◆ Exercise goal ◆
In the listing below, locate the lines that hold "Fermi" and copy them.

Supplied data Start Marker

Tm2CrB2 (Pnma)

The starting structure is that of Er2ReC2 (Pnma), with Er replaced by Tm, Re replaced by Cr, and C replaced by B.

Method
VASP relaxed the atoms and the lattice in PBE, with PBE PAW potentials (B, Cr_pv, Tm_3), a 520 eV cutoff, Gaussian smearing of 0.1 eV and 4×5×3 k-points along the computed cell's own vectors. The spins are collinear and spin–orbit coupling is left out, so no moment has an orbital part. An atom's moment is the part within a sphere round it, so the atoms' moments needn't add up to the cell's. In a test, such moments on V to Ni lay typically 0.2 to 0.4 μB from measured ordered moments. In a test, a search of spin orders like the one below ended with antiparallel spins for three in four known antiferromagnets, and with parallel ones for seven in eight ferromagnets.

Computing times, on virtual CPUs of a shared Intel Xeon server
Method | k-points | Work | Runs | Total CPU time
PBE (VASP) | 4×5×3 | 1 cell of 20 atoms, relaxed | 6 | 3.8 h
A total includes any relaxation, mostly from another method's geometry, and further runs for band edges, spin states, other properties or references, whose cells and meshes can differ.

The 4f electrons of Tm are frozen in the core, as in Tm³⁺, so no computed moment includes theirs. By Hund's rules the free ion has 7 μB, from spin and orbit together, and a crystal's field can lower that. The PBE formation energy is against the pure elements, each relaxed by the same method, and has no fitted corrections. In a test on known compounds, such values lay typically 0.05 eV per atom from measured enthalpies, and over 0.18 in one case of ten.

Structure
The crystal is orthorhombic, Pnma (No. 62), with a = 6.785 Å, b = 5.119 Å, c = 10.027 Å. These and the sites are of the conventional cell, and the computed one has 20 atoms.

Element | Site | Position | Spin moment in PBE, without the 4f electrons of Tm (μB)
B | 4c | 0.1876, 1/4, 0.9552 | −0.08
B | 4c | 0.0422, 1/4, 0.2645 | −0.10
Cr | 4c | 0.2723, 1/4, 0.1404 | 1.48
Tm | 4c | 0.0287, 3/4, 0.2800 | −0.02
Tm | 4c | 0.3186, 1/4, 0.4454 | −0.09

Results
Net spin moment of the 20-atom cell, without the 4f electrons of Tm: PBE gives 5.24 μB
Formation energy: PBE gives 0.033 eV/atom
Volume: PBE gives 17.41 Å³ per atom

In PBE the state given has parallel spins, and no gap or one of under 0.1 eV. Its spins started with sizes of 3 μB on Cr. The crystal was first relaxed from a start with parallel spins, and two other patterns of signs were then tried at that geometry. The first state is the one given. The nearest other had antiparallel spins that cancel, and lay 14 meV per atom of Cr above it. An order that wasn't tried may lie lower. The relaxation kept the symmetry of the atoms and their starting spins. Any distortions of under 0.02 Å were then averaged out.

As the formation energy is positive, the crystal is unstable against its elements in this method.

Supplied data End Marker
Supplied data Start Marker

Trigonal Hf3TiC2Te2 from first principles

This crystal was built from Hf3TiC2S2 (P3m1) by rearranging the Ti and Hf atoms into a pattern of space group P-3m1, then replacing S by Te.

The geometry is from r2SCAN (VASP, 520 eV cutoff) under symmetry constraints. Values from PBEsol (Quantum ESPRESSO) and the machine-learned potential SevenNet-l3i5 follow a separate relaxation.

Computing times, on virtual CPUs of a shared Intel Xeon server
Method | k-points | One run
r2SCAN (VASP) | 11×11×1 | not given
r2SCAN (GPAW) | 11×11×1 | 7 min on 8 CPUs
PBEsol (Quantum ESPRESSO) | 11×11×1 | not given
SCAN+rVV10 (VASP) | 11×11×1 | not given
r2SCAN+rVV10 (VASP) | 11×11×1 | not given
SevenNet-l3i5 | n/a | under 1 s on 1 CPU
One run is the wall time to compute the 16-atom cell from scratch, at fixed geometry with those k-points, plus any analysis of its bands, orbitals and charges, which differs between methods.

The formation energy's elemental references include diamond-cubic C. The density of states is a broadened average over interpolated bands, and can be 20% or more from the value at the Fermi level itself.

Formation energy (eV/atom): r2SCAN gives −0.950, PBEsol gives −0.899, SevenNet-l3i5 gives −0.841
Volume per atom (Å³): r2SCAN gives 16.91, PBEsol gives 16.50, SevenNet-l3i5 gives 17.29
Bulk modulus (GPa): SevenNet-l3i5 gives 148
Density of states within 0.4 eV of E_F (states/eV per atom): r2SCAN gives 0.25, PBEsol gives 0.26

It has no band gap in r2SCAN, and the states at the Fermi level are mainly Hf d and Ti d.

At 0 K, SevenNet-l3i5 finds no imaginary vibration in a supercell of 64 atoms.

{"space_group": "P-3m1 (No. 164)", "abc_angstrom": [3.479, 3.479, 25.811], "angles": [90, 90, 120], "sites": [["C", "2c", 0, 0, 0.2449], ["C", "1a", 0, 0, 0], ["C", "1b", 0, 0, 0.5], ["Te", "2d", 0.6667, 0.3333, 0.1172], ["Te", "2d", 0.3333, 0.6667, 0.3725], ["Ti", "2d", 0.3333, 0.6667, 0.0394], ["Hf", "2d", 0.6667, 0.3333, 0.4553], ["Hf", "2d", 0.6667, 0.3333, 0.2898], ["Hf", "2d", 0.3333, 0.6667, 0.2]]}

Supplied data End Marker

◆ Solved exercise ◆
The formation energy's elemental references include diamond-cubic C. The density of states is a broadened average over interpolated bands, and can be 20% or more from the value at the Fermi level itself.
It has no band gap in r2SCAN, and the states at the Fermi level are mainly Hf d and Ti d.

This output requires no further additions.